Quoted passage
*** Block opens ***

Understanding the grave significance of this election, many Brown students entered into politics through weekly phone banking, interning with political advocacy organizations and even taking leaves of absence from Brown to work for campaigns in battleground states. Inspired by the enthusiasm of Brown students behind this election, Brown College Democrats has worked to politically engage the campus community. We invited politicians and public servants from Rhode Island and across America to energize our membership, and we called voters across the country, made countless infographics to educate people on the candidates running and worked with Brown Votes to combat voter suppression. But now, with the final ballots cast, we have to ask ourselves: Where do we go from here?

The simple answer is forward. We cannot stop now. The issues that matter most to us and the people we love are constantly under siege, and it is imperative that we continue working to protect our values. However, it is important for us to acknowledge what this election means and how we got here as we chart our path forward. Our campus must reflect on what the nature of this election shows us about our country, especially given our status as an elite, predominantly white institution.

In 2016, Donald Trump’s victory came as a surprise to many as it contradicted preelection polling. Yet we now find ourselves in a similar situation. Joe Biden was consistently leading in the polls heading into Tuesday, but election night results only demonstrated a slight edge over Trump. 

Unexpected divergence of actual results from the polls is not the only echo of 2016 we are seeing this year. Analysis of voter demographics from 2016 demonstrated this, as 62 percent of white men and 47 percent of white women voted for Trump, while minority groups preferred Clinton. While the official data has not yet been released for the 2020 election, early results suggest a similar pattern, as Trump continues to beat Biden among white voters, but trails among all other racial and ethnic minority groups. These results show that people in this country, specifically those with race and class privilege, continue to vote in their own self-interest, neglecting the good of our country. 

These data also indicate that those most impacted by Trump’s policies over the past four years were not in favor of Trump’s presidency, which is devastating. Trump and, by extension, the Republican Party have failed to denounce white supremacy, implement effective climate policy with special considerations for environmental justice, recognize one’s right to choose and affirm the rights of the LGBTQ+ community. Only those unaffected by such policies can afford to vote for Trump, at the expense of marginalized communities.

*** Block closes ***

Activity
In the election article, why do the writers say that the answer to "Where do we go from here?" is to go forward and not stop now? Answer in one to three sentences.

Dataset records
*** Block opens ***

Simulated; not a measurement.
{"formula": "CeInSiS4", "space_group": "P-1", "property": "effective masses", "method": {"name": "r²SCAN+rVV10 without spin–orbit coupling or phonons, as the bare bands' conductivity masses, averaged over each edge's carriers at 300 K", "program": "The DFT code and BoltzTraP2 26.3.1"}, "notes": ["A carrier's mass is the harmonic mean over directions.", "The distance to the next band is the least at one k-point, among the states within 0.1 eV of the edge.", "Spin–orbit coupling on its heavy atoms can change the masses markedly.", "The moments are held in their order, which a real crystal may have lost at 300 K. Another order, even of nearly the same energy, can halve or double a heavy mass.", "Values are capped at 50 mₑ. A heavier mass is only rough, and the interpolation's noise can make it far too light.", "The remaining notes are on the crystal's structure and ground state.", "r²SCAN leaves the 4f electron of trivalent Ce at the Fermi level, which can make an insulator a metal. A partly filled 4f shell has several states in r²SCAN, and a calculation can end in one that is up to 0.1 eV per atom above the lowest.", "r²SCAN+rVV10 can choose the wrong magnetic order, or give one to a crystal that really has none."], "caution": "Some of these results are doubtful; see the notes after them.", "structure": {"cell": {"a": 6.535, "b": 6.541, "c": 8.531, "alpha": 89.21, "beta": 72.13, "gamma": 87.65}, "sites": [["Ce", "2i", 0.2369, 0.2318, 0.445], ["In", "2i", 0.2651, 0.257, 0.9286], ["Si", "2i", 0.212, 0.7503, 0.6902], ["S", "2i", 0.0071, 0.499, 0.7233], ["S", "2i", 0.0067, 0.9932, 0.263], ["S", "2i", 0.3958, 0.7646, 0.4351], ["S", "2i", 0.4062, 0.7365, 0.8458]], "relaxed_in": "r²SCAN+rVV10", "starting_structure": "a calculated one from the Alexandria database"}, "values": {"electron_mass_mₑ": "over 50", "electron_masses_by_direction_mₑ": {"at 18° from a": "over 50", "at 21° from the normal to the ac plane": "over 50", "at 19° from [10−1]": "over 50"}, "electron_density_of_states_mass_mₑ": 28, "effective_density_of_conduction_states_at_300_K_per_cm3": 3.6e+21, "distance_to_the_next_conduction_band_of_its_spin_eV": 0.0, "hole_mass_mₑ": "over 50", "hole_masses_by_direction_mₑ": {"at 7° from [11−1]": "over 50", "at 3° from [111]": "over 50", "at 12° from [1−10]": "over 50"}, "hole_density_of_states_mass_mₑ": 24, "effective_density_of_valence_states_at_300_K_per_cm3": 2.9e+21, "distance_to_the_next_valence_band_of_its_spin_eV": 0.03}, "ground_state": {"method": "r²SCAN+rVV10", "program": "dft", "energy_above_hull_meV_per_atom": 41, "magnetic_order": "antiferromagnetic"}, "notes_on_the_results": {"notes": ["Electrons: 57 mₑ at 18° from a, 130 at 21° from the normal to the ac plane and 210 at 19° from [10−1], with a harmonic mean of 100. Their density-of-states mass, with all bands and valleys, is 27.6 mₑ. At the edge's own wavevector, the next band of its spin lies 0.03 eV higher. Among the states within 0.1 eV of the edge, that vertical distance falls to zero.", "Holes: 490 mₑ at 7° from [11−1], 1400 at 3° from [111] and 5700 at 12° from [1−10], with a harmonic mean of 1000. Their density-of-states mass, with all bands and valleys, is 23.9 mₑ. At the edge's own wavevector, the next band of its spin lies 0.04 eV lower. Among the states within 0.1 eV of the edge, that vertical distance falls to about 0.03 eV.", "The gap of these bands, 0.99 eV, is well under HSE06's, 2.72, so their edges may be other states than the real ones, or have other shapes.", "The conduction band may be cerium's 4f, which r²SCAN misplaces.", "The magnetic cell is twice as large as the crystal's primitive cell. That folds the bands, so the next band can be the same one, brought from another wavevector.", "The interpolation failed our checks on a uniform k-mesh of 96 points, so these masses are from one of 210, with any finer points near the band edges.", "A check of the slopes at some points suggests that the interpolation makes the electrons about 12% too heavy.", "The remaining notes are on the crystal's structure and ground state.", "The crystal's relaxation began in space group P2_1/m with 14 atoms in the primitive cell, and didn't keep that symmetry.", "Beside the open 4f shell of trivalent Ce, the gap in r²SCAN+rVV10 usually opens at the 4f levels, and one of this size was typically a third of HSE06's in our tests."], "on_the_method": {"known_error": "We have no test on magnets or on bands as narrow as its electrons' and holes', whose masses depend strongly on the functional, and whose real carriers often hop as small polarons."}}, "run_times": {"this_property": ["r²SCAN+rVV10 single point with band energies, 10 runs (28 atoms, 60 k-points, spin-polarised): from 66 s (bands at 1 k-point) to 9.4 min (bands at 320 k-points) on 16 vCPUs, summing to 46 min.", "BoltzTraP2, band interpolation and Boltzmann transport, 2 runs (28 atoms, 18 bands): 4 s (50 irreducible k-points) and 4 s (242 irreducible k-points) on 4 vCPUs.", "Together these used 12 vCPU-hours."]}}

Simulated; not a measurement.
{"material": "amorphous Si₈₆P₁₄ oxide", "nominal_atomic_percent": {"O": 67.43, "P": 4.56, "Si": 28.01}, "how_its_cells_were_made": "The learned potential PET-MAD-S 1.6 cooled 6 melts of about 99 atoms (starting temperature 4200 to 4500 K) at 92 to 99 K/ps, with its pressure corrected to DFT's, to 45% of their starting temperature, and then to 300 K in a few ps. VASP, in r²SCAN+rVV10 without spin, then relaxed each glass's atoms and volume at 0 K. Springs kept the hot anions from pairing. So fast a quench leaves more disorder than a real glass has, and the composition may really crystallise or unmix.", "cell": "Number 3 of 6. One cell's values scatter about the glass's.", "atoms_in_the_cell": {"O": 69, "P": 6, "Si": 27}, "structure": {"method": "A learned potential's quench, last relaxed in r²SCAN+rVV10 by our DFT code.", "cubic_cell_side_angstrom": 11.539, "positions_angstrom": {"O": [[4.54, 0.26, 4.45], [7.83, 4.23, 2.47], [11.07, 10.53, 4.34], [0.33, 11.52, 6.7], [0.28, 3.72, 10.18], [0.2, 7.7, 9.8], [4.84, 2.21, 9.32], [4.85, 9.63, 11.05], [2.93, 2.21, 5.22], [9.22, 8.22, 9.75], [2.88, 4.68, 3.93], [3.3, 0.03, 10.42], [4.12, 7.04, 3.68], [1.98, 7.57, 7.92], [9.95, 3.23, 3.58], [10.02, 5.78, 8.98], [9.63, 0.83, 7.71], [0.88, 3.22, 3.94], [8.37, 3.76, 6.82], [5.38, 4.96, 1.6], [4.76, 0.31, 1.92], [7.93, 9.65, 8.17], [8.09, 0.78, 9.77], [6.06, 7.4, 1.86], [8.45, 6.23, 4.47], [7.42, 5.07, 8.89], [11.41, 1.17, 3.16], [5.74, 2.62, 2.72], [10.0, 3.9, 0.92], [10.31, 9.02, 7.54], [10.79, 2.02, 5.49], [0.93, 5.1, 0.62], [4.19, 5.54, 5.95], [1.99, 11.33, 4.75], [10.4, 5.63, 2.46], [5.82, 3.5, 6.39], [3.6, 8.3, 1.41], [10.39, 10.73, 1.87], [0.19, 2.39, 7.9], [5.89, 9.99, 6.55], [5.05, 9.47, 3.24], [7.51, 1.73, 5.33], [10.25, 6.46, 11.5], [6.84, 11.32, 3.53], [1.96, 5.76, 9.79], [7.05, 2.89, 10.36], [5.9, 4.8, 4.14], [4.9, 6.96, 11.18], [3.66, 0.03, 6.79], [4.65, 2.39, 0.38], [9.51, 3.48, 8.86], [6.62, 6.12, 6.27], [7.84, 8.18, 5.96], [10.54, 1.38, 9.97], [4.43, 10.01, 8.72], [3.12, 2.38, 2.59], [1.02, 9.11, 5.93], [2.74, 3.5, 10.73], [5.87, 0.08, 9.99], [9.21, 0.51, 3.76], [9.85, 10.59, 9.49], [3.57, 8.94, 6.42], [7.15, 5.58, 11.42], [2.7, 8.21, 10.41], [8.95, 6.17, 6.98], [8.21, 10.74, 5.74], [2.13, 6.9, 5.35], [5.11, 4.54, 10.3], [6.86, 1.66, 7.86]], "P": [[9.44, 0.55, 9.26], [11.13, 2.42, 4.05], [8.04, 6.61, 5.82], [9.39, 9.29, 8.64], [10.46, 11.36, 3.17], [4.52, 10.84, 10.08]], "Si": [[4.72, 8.04, 2.57], [0.73, 10.58, 5.44], [7.45, 9.6, 6.59], [9.41, 4.31, 2.42], [1.54, 4.54, 10.74], [10.3, 6.97, 9.97], [5.9, 6.23, 0.71], [6.43, 1.61, 9.45], [11.04, 1.3, 6.96], [10.9, 2.86, 9.25], [4.53, 1.92, 1.87], [4.39, 10.14, 7.12], [2.56, 3.12, 3.91], [5.28, 11.06, 3.23], [1.72, 7.33, 9.48], [8.85, 4.85, 8.1], [6.74, 4.5, 10.23], [3.27, 0.61, 5.33], [5.67, 4.94, 5.72], [2.18, 8.1, 6.43], [10.88, 5.33, 0.9], [6.24, 4.16, 2.73], [7.19, 2.67, 6.66], [4.3, 3.13, 10.52], [3.33, 6.06, 4.68], [7.85, 0.33, 4.65], [3.98, 8.28, 11.37]]}}, "density": {"method": "The volume that VASP's r²SCAN+rVV10 gave after the learned potential's quench.", "known_error": "It was 4% from the measured density (root mean square) in 45 oxide glasses and dense films.", "g_per_cm3": 2.21}, "thermal_conductivity": {"method": "Calculated by the harmonic theory of Allen and Feldman, in r²SCAN+rVV10 without spin, by our plane-wave PAW DFT code. That relaxed the cell's atoms again at its volume, to 0.003 eV/Å, and found its force constants by perturbation theory, at 500 eV and Γ. They were interpolated to 4×4×4 wavevectors, with the long-ranged forces of the Born charges. A mode's diffusivity sums its couplings to the others by the heat flux, and we gave that sum's delta function a Gaussian's standard deviation of 1.5 meV, which is four spacings of the lower half of the modes. The modes have Bose–Einstein statistics, and the structure is frozen at every temperature. Anharmonicity, the long free paths of sound waves, any electrons' heat and a film's interfaces are left out.", "known_error": "It usually reads low, and it failed its check on films. For about 55 bulk oxide glasses at room temperature, it gave a median 0.8 of the measured value, and 0.65 to 1.1 for eight in ten. About a quarter of those were measured as diffusivities, which we multiplied by our own heat capacities. For 19 oxide and nitride films the median was 0.8 too, but that range was 0.5 to 1.6, and it predicted the changes between one laboratory's films no better than assuming none. In–Zn and In–Ga–Zn oxides read 0.45 to 0.75, and no oxide of Hf or Zr could be checked. Other temperatures are nearly unchecked, and the cold values can be much lower still, as Si₃N₄'s was at 100 K.", "at_300_k_w_per_m_k": 0.893, "along_x_y_and_z_at_300_k_w_per_m_k": [0.872, 1.03, 0.779], "by_temperature_w_per_m_k": {"100 K": 0.435, "150 K": 0.61, "200 K": 0.734, "250 K": 0.824, "300 K": 0.893, "400 K": 0.987, "500 K": 1.05, "600 K": 1.09}}, "dielectric_response": {"method": "Perturbation theory in r²SCAN+rVV10 by our DFT code, on a shifted 2×2×2 mesh, with the ions' part from the harmonic modes at Γ. One soft mode can dominate that part in a cell.", "known_error": "These weren't themselves checked against measurements. In 356 oxide cells both constants were a median 2% above those of a method in VASP, whose static constant erred by about 25% against measured oxides. That one was 1.6 to 1.8 times too high for five of nine films with much La or Zr, and only 0.4 to 0.6 of the four highest measured constants, those of Nb₂O₅, SrTa₂O₆, LaLuO₃ and a bismuth borate.", "electronic_dielectric_constant": 2.14, "static_dielectric_constant": 3.97, "mean_born_charges_e": {"O": -1.57, "P": 3.41, "Si": 3.25}}, "run_times": ["r²SCAN+rVV10 relaxation, perturbation theory with a field and Allen–Feldman sums in our DFT code (102 atoms): 475 s on 16 vCPUs (AMD EPYC)."]}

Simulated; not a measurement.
{"formula": "CaNbF6", "space_group": "C2/m", "property": "magnetic ordering temperature, exchange couplings and magnons", "method": {"name": "r²SCAN fit to collinear orders' energies, with a classical Monte Carlo", "program": "The DFT code and UppASD 6.0.2", "known_error": "On insulators in our tests, it came within a quarter of the measured ordering temperature for 8 of 17, and was mostly too high."}, "notes": ["These values belong to the calculated collinear order, which may well not be the real one, and another order would have others.", "The couplings are from the energies of collinear orders, with the relaxed crystal held. 14 runs were made, in cells of up to 64 atoms. The k-meshes have 18 to 36 points.", "The Curie–Weiss temperature is much rougher than an ordering temperature, and can have the wrong sign where couplings compete.", "A coupling's neighbours are the number of such pairs that an atom of its first site has, on average.", "With the same couplings, quantum spins S would have mean-field and Curie–Weiss temperatures (S + 1)/S times as large as these classical ones.", "The remaining notes are on the crystal's structure and ground state.", "r²SCAN can choose the wrong magnetic order, or give one to a crystal that really has none."], "caution": "The crystal's structure or ground state is in some doubt; see the notes after the results.", "structure": {"cell": {"a": 10.017, "b": 6.092, "c": 5.872, "beta": 122.55}, "sites": [["Ca", "2a", 0, 0, 0], ["Nb", "2d", 0, 0.5, 0.5], ["F", "4i", 0.2665, 0, 0.2531], ["F", "8j", 0.0006, 0.2624, 0.7312]], "relaxed_in": "r²SCAN", "starting_structure": "a calculated one, made by putting other elements into a structure from the Materials Project or the Crystallography Open Database and relaxing it with the learned potential PET-OMat"}, "values": {"curie_temperature_K": 0.85, "mean_field_temperature_K": 1.2, "curie_weiss_temperature_K": 1.2, "model_keeps_the_order": true, "magnon_bandwidth_meV": 1.1, "spin_wave_stiffness_meV_Å2": 2.6, "exchange_stiffness_pJ_per_m": 0.01, "mean_spins_with_what_they_induce_μB": {"Nb": 1.0}, "chief_couplings": [{"pair": "Nb–Nb", "distance_Å": 5.87, "neighbours": 6, "J_meV": 0.05}, {"pair": "Nb–Nb", "distance_Å": 6.1, "neighbours": 6, "J_meV": 0.01}, {"pair": "Nb–Nb", "distance_Å": 8.46, "neighbours": 6, "J_meV": -0.01}]}, "ground_state": {"method": "r²SCAN", "program": "dft", "energy_above_hull_meV_per_atom": 28, "magnetic_order": "ferromagnetic", "kind_of_order_is_decided_in_this_method": false}, "notes_on_the_results": {"notes": ["They are fitted to E = −Σ J e·e over pairs of unit vectors, so a positive J favours parallel spins. There are 6 couplings, out to 8.5 Å, which take in those of longer bonds. The fit misses the energies by 0.00 meV per spin, where those energies span 0.28 meV per spin.", "All of one atom's couplings add up to: Nb +0.31 meV.", "In the model this order is stable against every small turn, so no spiral, canting or other order lies lower.", "The magnons are from linear spin-wave theory without anisotropy. Their stiffness is the geometric mean of three principal values that run from 1.7 to 6.1 meV Å².", "The remaining notes are on the crystal's structure and ground state.", "The crystal's structure is within 0.1 Å of space group R-3m.", "The crystal's relaxation began in space group Fm-3m with 8 atoms in the primitive cell, and didn't keep that symmetry.", "The magnetic order is undecided, since the lowest states are too close to rank with confidence.", "The gap depends on the order: in r²SCAN and on the same k-points, another state, with opposed spins and no net moment, has a gap that is 0.07 eV wider.", "Without a U, the gap in r²SCAN of a compound with moments on an open d shell can be several times too narrow."]}, "run_times": {"this_property": ["r²SCAN single point, 14 runs (spin-polarised): from 15 s (32 atoms, 36 k-points) to 45 s (64 atoms, 18 k-points) on 16 vCPUs (AMD EPYC), summing to 7.0 min.", "UppASD, classical Heisenberg Monte Carlo temperature scan with the model's ground state and spin waves (4 spins and 36 couplings per cell, supercells of some thousands of spins): 27 s on 16 vCPUs (AMD EPYC).", "Together these used 2.0 vCPU-hours."]}}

*** Block closes ***

Solution
They say the issues that matter most to them and to the people they love are constantly under siege. Because of that, it is imperative that they keep working to protect their values.